Sunday, October 05, 2014

Mantri reveals Air India dud stun grenade coverup

New Delhi: In a serious aviation security lapse, a “used stun grenade” was found in the aisle of an Air India Boeing 747 jumbo jet at the Saudi Arabian city of Jeddah on Friday night, prompting Air India to suspend two of its security managers at Mumbai and Hyderabad.
This was confirmed by top civil aviation ministry sources who said the used stun grenade was incapable of being detonated. The used stun grenade appears to have been left behind after a drill conducted by security agencies dealing with VVIP security in the last week of September.
Sources said orders have also been issued for suspension of ground-handling officers as well as security supervisors who took over the plane from the security agencies. The plane had completed a flight on the Mumbai-Hyderabad-Jeddah route when a cabin crew member noticed that a “suspicious object” had come rolling out into the aisle from underneath the seat of a passenger on the upper deck of the aircraft. The aircraft was said to be the same one which was kept at Delhi airport as a standby recently for VVIP duty before Prime Minister Narendra Modi’s visit to the United States.

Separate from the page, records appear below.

[r2SCAN+rVV10] SnSe3 (space group P2): density = 5.39 g/cm³, energy above competing phases = 20 meV/atom, cohesive energy = 3.21 eV/atom
[r2SCAN] orthorhombic ThNbB4 (space group Cmmm, orthorhombic): density = 8.63 g/cm³, cohesive energy = 6.85 eV/atom, states at Fermi level = 0.263 per eV per atom
[r2SCAN+U+rVV10] tetragonal TiF4 (space group I4/mmm, tetragonal): density = 3.49 g/cm³ [measured: TiF4 (Pnma): density 2.798 g/cm³ (293.7 K)]
[r2SCAN+rVV10] 1T-PdS2 (space group P-3m1), no spin: density = 5.38 g/cm³, cohesive energy = 3.78 eV/atom, states at Fermi level = 0.265 per eV per atom [measured: PdS2 (orthorhombic, Pbca): density 4.71 g/cm³]
[r2SCAN] cubic Rb2LuIrO6 (space group Fm-3m, cubic): density = 7.54 g/cm³, energy above competing phases = 15 meV/atom, cohesive energy = 4.84 eV/atom, states at Fermi level = 0.52 per eV per atom
[rev-vdW-DF2] GeAs2S (space group R3m): density = 4.81 g/cm³, energy above competing phases = 27 meV/atom, states at Fermi level = 0.08 per eV per atom
[r2SCAN] monoclinic Zn3Sb2As4 (space group P21/c, monoclinic): density = 5.30 g/cm³, energy above competing phases = -4 meV/atom, cohesive energy = 2.52 eV/atom
[r2SCAN] Mn3IrCu3Te (space group C2/m): density = 9.74 g/cm³, energy above competing phases = 361 meV/atom, cohesive energy = 3.79 eV/atom, states at Fermi level = 0.44 per eV per atom
[r2SCAN] In3B4 (space group P-3m1): density = 5.74 g/cm³, energy above competing phases = 91 meV/atom, cohesive energy = 4.47 eV/atom, states at Fermi level = 0.18 per eV per atom
[r2SCAN] orthorhombic Sr4CaSi2 (space group Pbam, orthorhombic): density = 3.01 g/cm³, energy above competing phases = 139 meV/atom, cohesive energy = 2.95 eV/atom, states at Fermi level = 0.28 per eV per atom
[r2SCAN+U] orthorhombic Ba2FeCrO5 (space group Imma, orthorhombic): density = 5.92 g/cm³, energy above competing phases = 20 meV/atom
[r2SCAN+rVV10] orthorhombic MgRu2Te5 (space group Pca21, orthorhombic): density = 7.53 g/cm³, energy above competing phases = 99 meV/atom, cohesive energy = 3.93 eV/atom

The government ordered a high-level probe into the incident by a committee headed by both the joint managing director of Air India and the commissioner of security, civil aviation. The NSG, too, will conduct its own investigation.
But Air India had to suffer embarrassment by Saturday evening after it seemed to have attempted a cover-up initially by describing the object in a statement as a “plastic wrapper” when civil aviation minister Ashok Gajapathi Raju revealed the truth by describing the object as a (used) stun grenade and referred to the incident as a “security failure”.